In this week’s Torah portion of Re’eh (Deuteronomy 11:26–16:17), we derive two essential lessons.
The first states that only place sacrifices can be offered is in the Temple sanctuary, referred to as, “the place the Eternal will choose” (Deuteronomy 12:18). However, once the Jews entered the land of Israel if someone desired meat, they could slaughter it anywhere if done, “as I [God] has commanded you” (Deuteronomy 12:21.
Our sages explain that the statement, “as I have commanded you” refers to the details of ritual slaughter. Although these details were not recorded in the written Torah, we learn from this statement that God’s instructions were transmitted orally from generation to generation.

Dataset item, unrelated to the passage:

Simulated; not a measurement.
{"formula": "PtBi", "space_group": "P6_3/mmc", "property": "phonon-limited electrical resistivity", "method": {"name": "Harmonic phonons and their coupling to the electrons by linear response in r²SCAN, without spin–orbit coupling, and then the Boltzmann equation, whose result our own script scales to the converged plasma energy", "program": "dft", "known_error": "In our tests it gave 0.35 to 1.6 times the measured resistivities of 37 compounds, and typically 0.85 times."}, "notes": ["The mesh of phonons stands for a supercell 11 Å wide. The electrons' smearing of 0.4 eV, with which the phonons were calculated, can hide a weak charge-density wave. For the sums over the Fermi surface, the phonons and their coupling were interpolated onto a much denser mesh.", "The resistivity that is given without an axis is the inverse of the conductivity's mean over directions, the mean free path is a mean too, and the plasma energy a root mean square.", "The wire is a square one along the best of three directions at right angles, whose walls scatter every electron diffusely. Wires in other directions may differ: in our two tests on cubic metals, they gave up to 7% more in NiAl, and about twice as much in ReO₃.", "Spin–orbit coupling is left out, which may matter with Pt and Bi.", "In our tests on 20 superconductors, λ in r²SCAN was typically 1.5 times the value inferred from experiment."], "caution": "Some of these results are doubtful; see the notes after them.", "structure": {"cell": {"a": 4.381, "c": 5.539}, "sites": [["Pt", "2a", 0, 0, 0], ["Bi", "2c", "1/3", "2/3", 0.25]], "relaxed_in": "r²SCAN", "starting_structure": "a measured one from the Crystallography Open Database"}, "values": {"resistivity_300K_microohm_cm": 12, "resistivity_by_axis_300K_microohm_cm": {"a": 10, "c": 16}, "resistivity_rise_300K_percent_per_K": 0.34, "resistivity_77K_microohm_cm": 2.6, "resistivity_of_8nm_wire_along_best_of_three_axes_300K_microohm_cm": 22, "current_weighted_mean_free_path_300K_nm": 9.0, "drude_lifetime_300K_fs": 8.1, "electronic_thermal_conductivity_by_wiedemann_franz_300K_W_per_m_K": 63, "plasma_energy_eV": 7.2, "plasma_energy_by_axis_eV": {"a": 7.5, "c": 6.5}, "root_mean_square_fermi_speed_1e6_m_per_s": 1.02, "states_of_both_spins_at_fermi_level_per_eV_per_atom": 0.44, "electron_phonon_coupling_lambda": 0.52, "transport_electron_phonon_coupling": 0.51, "phonon_energy_below_which_half_of_the_transport_coupling_lies_meV": 7.8, "phonon_energy_below_which_half_of_the_resistivity_at_77K_lies_meV": 7.4}, "measured": ["Measured: electron–phonon coupling constant 0.526 (by McMillan's formula from the critical temperature, on a single crystal).", "Measured: electron–phonon coupling constant 0.5264 (single crystal, by McMillan's formula, McMillan relation from measured Tc and calorimetric Debye temperature)."], "ground_state": {"method": "r²SCAN", "program": "dft", "energy_above_hull_meV_per_atom": 0, "magnetic_order": "none"}, "notes_on_the_results": {"notes": ["In μΩ cm, the resistivity is 1207 times the transport coupling, λ_tr, over the square of the plasma energy in eV, times 0.99 for how fully 300 K excites the phonons, and times 0.99 for the rest: the current favours the states that scatter least, and the bands change within kT of the Fermi level. The rise with temperature and the value at 77 K are by Ziman's formula, which at 77 K lay 10 to 80% above the full Boltzmann equation in our tests.", "The mean free path isn't scaled to the converged plasma energy, and its convergence with the mesh for the Fermi surface wasn't checked. With an eighth of the points on the mesh for the Fermi surface, the resistivity comes out within 1%, and the wire's differs by 3%. The full mesh's density of states is within 3% of the converged one. The phonons' own mesh wasn't refined. At q = (0.5, 0, 0) and q = (0.5, 0, 0.5) in the reciprocal axes of the cell that is given, where a distortion would double the primitive cell, the phonons are merely interpolated, so an instability there could be missed.", "The remaining notes are on the crystal's structure and ground state.", "Learned potentials relaxed some other structures of this formula and put them higher, and DFT didn't calculate them, so one may still be lower."]}, "run_times": {"this_property": ["r²SCAN single point (4 atoms, 108 k-points): 5 s on 4 vCPUs (AMD EPYC).", "r²SCAN relaxation (4 atoms, 567 k-points, 3 steps): 8 s on 4 vCPUs (AMD EPYC).", "r²SCAN relaxation (4 atoms, 2,700 k-points, 3 steps): 5 s on 16 vCPUs (AMD EPYC).", "r²SCAN DFPT electron–phonon coupling with its ground state, Boltzmann resistivity and Eliashberg equations (4 atoms, 486 k-points, 18-point q-mesh, 9,216-point fine k- and q-mesh): 13 min on 16 vCPUs (AMD EPYC).", "Together these used 3.5 vCPU-hours."]}}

Since the destruction of the Holy Temple, we are unable to offer sacrifices. However, the Jewish prophets communicated God’s will that prayer can take the place of sacrifices.
In Hosea 14:1-3, we are instructed to “return to God because we have fallen because of our sins…take words and return to God… and offer our lips in place of the bull offerings.”
Ever before Hosea, during the dedication of the First Temple, when King Solomon prophetically foresaw the Temple’s destruction and the exile of the Jews he instructed the Jews to “pray toward the place of the Temple… and repent of their sins” (1 Kings 8:35).
These passages provide a valuable spiritual lesson. We can turn directly to God at any time and place and pray for forgiveness. An irrefutable proof that “words of prayer” can provide forgiveness appears after the sin of the golden calf when God tells Moshes, “I have forgiven you according to your words” (Numbers 14:20).
God’s compassion to accept our prayers in place of sacrifices, disproves the missionary claim that without a Temple, the only way to receive forgiveness is by accepting Jesus.
Wherever and whenever and your heart desires you have a direct connection to return to God, as it says, “return to Me, and I will return to you” (Zechariah 1:3).
May this Shabbat provide you opportunities to connect with God through prayer and meditation.